EXERCISE GOAL - Can you reproduce the data beneath, keeping every line exact?

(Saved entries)
{"formula": "Ni₅Pt₁₀CuZn₃Al", "sg": "Pm", "xc": "r2SCAN meta-GGA", "volume per atom [A^3/atom]": 13.5}
{"formula": "potassium terbium chloride (KTbCl₄)", "sg": "P4/nbm", "case": "(211) surface plane, against: Si", "xc": "band alignment (HSE06, as a correction to r2SCAN+rVV10)", "remark": "about 0.4 eV less on a face of like energy; 4f levels left out", "VBO relative to Si (HSE06, lowest-energy facet, positive for a VBM below that of Si) [eV]": 2.56}
{"formula": "ZnAlON", "sg": "P4₂/m", "xc": "r2SCAN meta-GGA", "K0 [GPa]": 157}
{"formula": "scandium platinum germanide (Sc₁₆Pt₇Ge₈)", "sg": "P1", "xc": "r2SCAN meta-GGA", "largest site-resolved magnetic moment [μ_B]": 0.11, "μ_0M_s [T]": 0.02, "absolute value of the spin polarization at EF [%]": 2}
{"formula": "luzonite-type In₀.₂₅Ga₀.₇₅As", "case": "(331) surface plane", "xc": "r2SCAN+rVV10", "remark": "may be polar", "specific surface energy [J/m²]": 0.95}
{"formula": "Y2CoIn", "sg": "P4/mmm", "xc": "r2SCAN meta-GGA", "ρ [g/cm³]": 6.31, "energy relative to competing phases [meV/atom]": 45, "cohesive energy Ec [eV/atom]": 4.22, "DOS at the Fermi level [per eV per atom]": 0.44}
{"formula": "LiAgAl2S4", "sg": "I-4", "xc": "r2SCAN meta-GGA", "enthalpy of formation [eV/atom]": -1.19}
{"formula": "Lu₃ZnPO₃F₂", "sg": "R3̄m", "xc": "r2SCAN meta-GGA", "ρ [g/cm³]": 8.58, "energy relative to competing phases [meV/atom]": 15, "cohesive energy Ec [eV/atom]": 6.10}
{"formula": "bismuth magnesium oxide (Bi₂Mg₄O₉)", "sg": "P3̄c1", "xc": "r2SCAN meta-GGA", "ρ [g/cm³]": 6.23, "cohesive energy Ec [eV/atom]": 4.46}
{"formula": "monoclinic Y2O3", "sg": "C2/m", "xc": "r2SCAN+rVV10", "G [GPa]": 71, "Young's modulus E [GPa]": 185, "experiment": "Y2O3 (Ia-3): shear modulus = 65 GPa, Young's modulus = 181.1 GPa (polycrystal, 293 K)"}
{"formula": "SrSi(BO₃)₂", "sg": "Ibam", "xc": "HSE06 hybrid DFT", "calculated energy band gap [eV]": 6.52}
{"formula": "LiMg2V4B10F2", "sg": "R-3m", "case": "no spin", "xc": "r2SCAN meta-GGA", "calculated energy band gap [eV]": 0.00}
{"formula": "NaCoGa₆ intermetallic", "sg": "P4/mmm", "case": "(210) surface plane, treated as non-magnetic", "xc": "r2SCAN meta-GGA", "work function Φ [eV]": 3.91}
{"formula": "MgAl₂O₄ (magnesium aluminate)", "sg": "Pmma", "xc": "r2SCAN meta-GGA", "G [GPa]": 120, "Young's modulus E [GPa]": 298, "experiment": "MgAl2O4 (Fd-3m): shear modulus = 107.8 GPa (293 K, resonant sphere technique), Young's modulus = 250 GPa (ceramic)"}
{"formula": "ordered CdSe₀.₈S₀.₂", "sg": "P3m1", "xc": "HSE06+D3", "calculated energy band gap [eV]": 1.63}
{"formula": "strontium praseodymium scandium oxide (SrPr₂Sc₂O₇)", "sg": "P2₁", "xc": "r2SCAN+rVV10", "volume per atom [A^3/atom]": 14.0}
{"formula": "lutetium gallium oxide (LuGaO₃)", "sg": "P6₃cm", "xc": "r2SCAN meta-GGA", "volume per atom [A^3/atom]": 11.8}
{"formula": "Ga₂SnGeTe₂", "sg": "R3m", "xc": "r2SCAN+rVV10", "G [GPa]": 20, "Young's modulus E [GPa]": 49}
{"formula": "Pt2Se3", "sg": "R-3m", "xc": "r2SCAN+rVV10", "volume per atom [A^3/atom]": 20.2}
{"formula": "ZnSb₂O₄ (zinc antimonite)", "sg": "Pbcm", "xc": "r2SCAN+rVV10, with faces that a learned potential relaxed and DFT didn't", "energy of formation of a 5 nm nanocrystal based on surface slabs optimised with an ML potential instead of DFT [eV/atom]": -1.410}
{"formula": "delafossite silver aluminate", "sg": "R3̄m", "xc": "HSE06 hybrid DFT", "calculated energy band gap [eV]": 2.84, "experiment": "band gap = 3.2 eV (3-layer polytype, powder, diffuse reflectance)"}
{"formula": "Mn₂₃B₂C₄", "sg": "Imm2", "case": "(110) surface plane", "xc": "r2SCAN meta-GGA", "specific surface energy [J/m²]": 1.72}
{"formula": "CuCd26Se26I", "sg": "F-43m", "xc": "HSEsol", "enthalpy of formation [eV/atom]": -0.70}
{"formula": "titanium vanadium iridium oxide (Ti₃VIr₂O)", "sg": "Fd3̄m", "case": "(331) surface plane", "xc": "DFT (PBEsol)", "specific surface energy [J/m²]": 2.61}
{"formula": "titanium platinum silicide (TiPt₅Si)", "sg": "P4/mmm", "xc": "r2SCAN meta-GGA", "magnetic moment per atom [Bohr magnetons per atom]": 0.00}
{"formula": "tin iridium chloride (SnIrCl₅)", "sg": "P2₁", "case": "(101̄) surface plane", "xc": "r2SCAN meta-GGA", "specific surface energy [J/m²]": 0.02}
{"formula": "thorium beryllium gallium silicide (Th₃Be₂GaSi₄)", "sg": "P3̄m1", "xc": "r2SCAN meta-GGA", "enthalpy of formation [eV/atom]": -0.55}
{"formula": "sodium calcium osmium oxide (Na₄CaOs₃O₁₂)", "sg": "P3", "xc": "r2SCAN meta-GGA", "volume per atom [A^3/atom]": 12.3}
{"formula": "Ba2MnPt2", "sg": "P-3m1", "xc": "r2SCAN+rVV10", "exfoliation energy per unit area [meV/Å^2]": 34.9, "exfoliation energy excluding the vdW contribution [meV/Å^2]": 26.5}
{"formula": "scandium titanium nitride (ScTi₂N₂)", "sg": "Immm", "case": "(105) surface plane", "xc": "r2SCAN meta-GGA", "specific surface energy [J/m²]": 1.85}
{"formula": "potassium sodium bismuth telluride (KNaBi₂Te₄)", "sg": "R3̄m", "case": "(011̄5) surface plane", "xc": "r2SCAN+rVV10", "specific surface energy [J/m²]": 0.38}
{"formula": "CsMgCl₃ (cesium magnesium chloride)", "sg": "P6₃/mmc", "xc": "r2SCAN meta-GGA", "r2SCAN electronic dielectric constant": 2.69}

OUTPUT -
{"formula": "Ni₅Pt₁₀CuZn₃Al", "sg": "Pm", "xc": "r2SCAN meta-GGA", "volume per atom [A^3/atom]": 13.5}
{"formula": "potassium terbium chloride (KTbCl₄)", "sg": "P4/nbm", "case": "(211) surface plane, against: Si", "xc": "band alignment (HSE06, as a correction to r2SCAN+rVV10)", "remark": "about 0.4 eV less on a face of like energy; 4f levels left out", "VBO relative to Si (HSE06, lowest-energy facet, positive for a VBM below that of Si) [eV]": 2.56}
{"formula": "ZnAlON", "sg": "P4₂/m", "xc": "r2SCAN meta-GGA", "K0 [GPa]": 157}
{"formula": "scandium platinum germanide (Sc₁₆Pt₇Ge₈)", "sg": "P1", "xc": "r2SCAN meta-GGA", "largest site-resolved magnetic moment [μ_B]": 0.11, "μ_0M_s [T]": 0.02, "absolute value of the spin polarization at EF [%]": 2}
{"formula": "luzonite-type In₀.₂₅Ga₀.₇₅As", "case": "(331) surface plane", "xc": "r2SCAN+rVV10", "remark": "may be polar", "specific surface energy [J/m²]": 0.95}
{"formula": "Y2CoIn", "sg": "P4/mmm", "xc": "r2SCAN meta-GGA", "ρ [g/cm³]": 6.31, "energy relative to competing phases [meV/atom]": 45, "cohesive energy Ec [eV/atom]": 4.22, "DOS at the Fermi level [per eV per atom]": 0.44}
{"formula": "LiAgAl2S4", "sg": "I-4", "xc": "r2SCAN meta-GGA", "enthalpy of formation [eV/atom]": -1.19}
{"formula": "Lu₃ZnPO₃F₂", "sg": "R3̄m", "xc": "r2SCAN meta-GGA", "ρ [g/cm³]": 8.58, "energy relative to competing phases [meV/atom]": 15, "cohesive energy Ec [eV/atom]": 6.10}
{"formula": "bismuth magnesium oxide (Bi₂Mg₄O₉)", "sg": "P3̄c1", "xc": "r2SCAN meta-GGA", "ρ [g/cm³]": 6.23, "cohesive energy Ec [eV/atom]": 4.46}
{"formula": "monoclinic Y2O3", "sg": "C2/m", "xc": "r2SCAN+rVV10", "G [GPa]": 71, "Young's modulus E [GPa]": 185, "experiment": "Y2O3 (Ia-3): shear modulus = 65 GPa, Young's modulus = 181.1 GPa (polycrystal, 293 K)"}
{"formula": "SrSi(BO₃)₂", "sg": "Ibam", "xc": "HSE06 hybrid DFT", "calculated energy band gap [eV]": 6.52}
{"formula": "LiMg2V4B10F2", "sg": "R-3m", "case": "no spin", "xc": "r2SCAN meta-GGA", "calculated energy band gap [eV]": 0.00}
{"formula": "NaCoGa₆ intermetallic", "sg": "P4/mmm", "case": "(210) surface plane, treated as non-magnetic", "xc": "r2SCAN meta-GGA", "work function Φ [eV]": 3.91}
{"formula": "MgAl₂O₄ (magnesium aluminate)", "sg": "Pmma", "xc": "r2SCAN meta-GGA", "G [GPa]": 120, "Young's modulus E [GPa]": 298, "experiment": "MgAl2O4 (Fd-3m): shear modulus = 107.8 GPa (293 K, resonant sphere technique), Young's modulus = 250 GPa (ceramic)"}
{"formula": "ordered CdSe₀.₈S₀.₂", "sg": "P3m1", "xc": "HSE06+D3", "calculated energy band gap [eV]": 1.63}
{"formula": "strontium praseodymium scandium oxide (SrPr₂Sc₂O₇)", "sg": "P2₁", "xc": "r2SCAN+rVV10", "volume per atom [A^3/atom]": 14.0}
{"formula": "lutetium gallium oxide (LuGaO₃)", "sg": "P6₃cm", "xc": "r2SCAN meta-GGA", "volume per atom [A^3/atom]": 11.8}
{"formula": "Ga₂SnGeTe₂", "sg": "R3m", "xc": "r2SCAN+rVV10", "G [GPa]": 20, "Young's modulus E [GPa]": 49}
{"formula": "Pt2Se3", "sg": "R-3m", "xc": "r2SCAN+rVV10", "volume per atom [A^3/atom]": 20.2}
{"formula": "ZnSb₂O₄ (zinc antimonite)", "sg": "Pbcm", "xc": "r2SCAN+rVV10, with faces that a learned potential relaxed and DFT didn't", "energy of formation of a 5 nm nanocrystal based on surface slabs optimised with an ML potential instead of DFT [eV/atom]": -1.410}
{"formula": "delafossite silver aluminate", "sg": "R3̄m", "xc": "HSE06 hybrid DFT", "calculated energy band gap [eV]": 2.84, "experiment": "band gap = 3.2 eV (3-layer polytype, powder, diffuse reflectance)"}
{"formula": "Mn₂₃B₂C₄", "sg": "Imm2", "case": "(110) surface plane", "xc": "r2SCAN meta-GGA", "specific surface energy [J/m²]": 1.72}
{"formula": "CuCd26Se26I", "sg": "F-43m", "xc": "HSEsol", "enthalpy of formation [eV/atom]": -0.70}
{"formula": "titanium vanadium iridium oxide (Ti₃VIr₂O)", "sg": "Fd3̄m", "case": "(331) surface plane", "xc": "DFT (PBEsol)", "specific surface energy [J/m²]": 2.61}
{"formula": "titanium platinum silicide (TiPt₅Si)", "sg": "P4/mmm", "xc": "r2SCAN meta-GGA", "magnetic moment per atom [Bohr magnetons per atom]": 0.00}
{"formula": "tin iridium chloride (SnIrCl₅)", "sg": "P2₁", "case": "(101̄) surface plane", "xc": "r2SCAN meta-GGA", "specific surface energy [J/m²]": 0.02}
{"formula": "thorium beryllium gallium silicide (Th₃Be₂GaSi₄)", "sg": "P3̄m1", "xc": "r2SCAN meta-GGA", "enthalpy of formation [eV/atom]": -0.55}
{"formula": "sodium calcium osmium oxide (Na₄CaOs₃O₁₂)", "sg": "P3", "xc": "r2SCAN meta-GGA", "volume per atom [A^3/atom]": 12.3}
{"formula": "Ba2MnPt2", "sg": "P-3m1", "xc": "r2SCAN+rVV10", "exfoliation energy per unit area [meV/Å^2]": 34.9, "exfoliation energy excluding the vdW contribution [meV/Å^2]": 26.5}
{"formula": "scandium titanium nitride (ScTi₂N₂)", "sg": "Immm", "case": "(105) surface plane", "xc": "r2SCAN meta-GGA", "specific surface energy [J/m²]": 1.85}
{"formula": "potassium sodium bismuth telluride (KNaBi₂Te₄)", "sg": "R3̄m", "case": "(011̄5) surface plane", "xc": "r2SCAN+rVV10", "specific surface energy [J/m²]": 0.38}
{"formula": "CsMgCl₃ (cesium magnesium chloride)", "sg": "P6₃/mmc", "xc": "r2SCAN meta-GGA", "r2SCAN electronic dielectric constant": 2.69}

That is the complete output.